TFP: What is your position at VFiles? I feel you are so all over within the company, you don’t have an official title.
RB: I don’t – everything is relative. I relate to the company because it speaks to me, and I can associate myself with it. The way you look makes you feel good about yourself, how you carry yourself, how you behave. Fashion is literally everything, because without actually knowing someone, you judge them on how they look. It’s like music, you also relate to an artist because of the way they dress, it brings an audience other than the sound. I’m also really involved in the downtown party scene. I have a lot of friends in music, like Justine Skye and A$AP Mob. No one knew them or me, but we grew up together and supported each other creatively. Street kids are really into high fashion, we like expensive things.
TFP: Speaking of, what is your take on ‘IT’ items, spending a lot on name brands?
RB: I like what I like, whether it is designer or cheap. People carry Chanel and Céline purses for the status that they bring them, they literally are status symbols. Brands like Chanel, though, are creative with their classics – they do doll bags, vinyl, denim pieces, I am more into that. It doesn’t have to have a logo in order for me to like it. If a black t-shirt is 300$ and I like it, then it doesn’t matter. Maybe I like the length, maybe it’s the sleeves or the fabric. Another t-shirt might not make me feel good in the same way. What I wear sets the mood for my day. Like the other day, I showed up to work in my prom dress. I still think it’s dope, and that day, that’s who I wanted to be.
TFP: Tell me more about the NYC downtown party scene. How does one get recognized – what do you like best about it?

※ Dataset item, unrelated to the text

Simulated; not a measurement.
{"formula": "KZnBr3·2H2O", "space_group": "P2_1/c", "property": "spin–orbit splittings at the band edges", "method": {"name": "r²SCAN with spin–orbit coupling", "program": "dft", "known_error": "In our tests on 11 semiconductors with no atom heavier than tellurium, r²SCAN's split-off energies were typically 5% under the measured ones (in Carrier and Wei, arXiv:cond-mat/0403409), while its gaps are usually too narrow, and its spin splittings have had only one test against measurement (Sakano et al., arXiv:1205.3005)."}, "notes": ["The bands, and so the gap, were made self-consistent with spin–orbit coupling, with no atom moved.", "The crystal has an inversion, which with time reversal keeps every level twofold, so no band's spins are split.", "The remaining notes are on the crystal's structure and ground state.", "The gap in r²SCAN is typically 20 to 30% too narrow, by our tests."], "structure": {"cell": {"a": 6.663, "b": 12.352, "c": 11.109, "beta": 116.49}, "sites": [["K", "4e", 0.2322, 0.1708, 0.4955], ["Zn", "4e", 0.502, 0.0743, 0.2422], ["O", "4e", 0.0777, 0.6855, 0.6813], ["O", "4e", 0.4009, 0.6879, 0.3531], ["H", "4e", -0.0018, 0.6383, 0.7149], ["H", "4e", 0.1457, 0.6373, 0.6411], ["H", "4e", 0.2739, 0.7353, 0.2936], ["H", "4e", 0.3632, 0.6584, 0.4215], ["Br", "4e", 0.1139, 0.107, 0.1698], ["Br", "4e", 0.2719, 0.6029, 0.0228], ["Br", "4e", 0.4266, 0.0996, 0.8267]], "relaxed_in": "r²SCAN", "starting_structure": "a calculated one from the Materials Project"}, "values": {"r²SCAN_gap_without_the_coupling_eV": 4.43, "r²SCAN_gap_with_the_coupling_eV": 4.31, "valence_top_at": "Γ", "conduction_bottom_at": "Γ", "valence_spin_splitting_meV": 0, "valence_spin_splitting_coefficient_α_eV_Å": 0, "conduction_spin_splitting_meV": 0, "conduction_spin_splitting_coefficient_α_eV_Å": 0}, "ground_state": {"method": "r²SCAN", "program": "dft", "energy_above_hull_meV_per_atom": 0, "magnetic_order": "none"}, "notes_on_the_results": {"notes": ["Without the coupling, neither edge is a threefold level that lies clear of the other bands, so no split-off energy is given."]}, "run_times": {"this_property": ["r²SCAN+SOC single point with band energies (44 atoms, 12 k-points, with a search for the band edges over many further k-points): 47 s on 16 vCPUs (AMD EPYC)."]}}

RB: The downtown party scene is the melting pot for fashion. Everyone is there. Every type of fashion. No party has one style. The New York party scene allows everyone to be themselves without being judged… Maybe your shoes will be judged, [lol], but not much else.
TFP: You are very active on social media, especially Instagram. What do you think of the blogger world replacing traditional journalism, and the whole “‘like’ generation”?
RB: Blogging and social media has given everyone a chance to be seen and heard.
Jacket MARYME-JIMMYPAUL; Reworked Kappa top MADE BY THC (Y2KWORLD); Pants LAFAILLE.
TFP: Three things you can’t live without?
RB: I can’t live without my phone, of course, I don’t think anyone can. I can’t live without rings. I need A LOT of rings all the time. I can’t live without a brow pencil [lol].
TFP: Last word. What would you have to say to someone who wants to break into fashion, music, or even art?
RB: My advice to anyone trying to break into the fashion industry is ALWAYS be you. You’d be surprised at how many people think like you creatively and support whatever it is you do. Sometimes it takes that one fearless person to make similar people comfortable. Be that fearless person.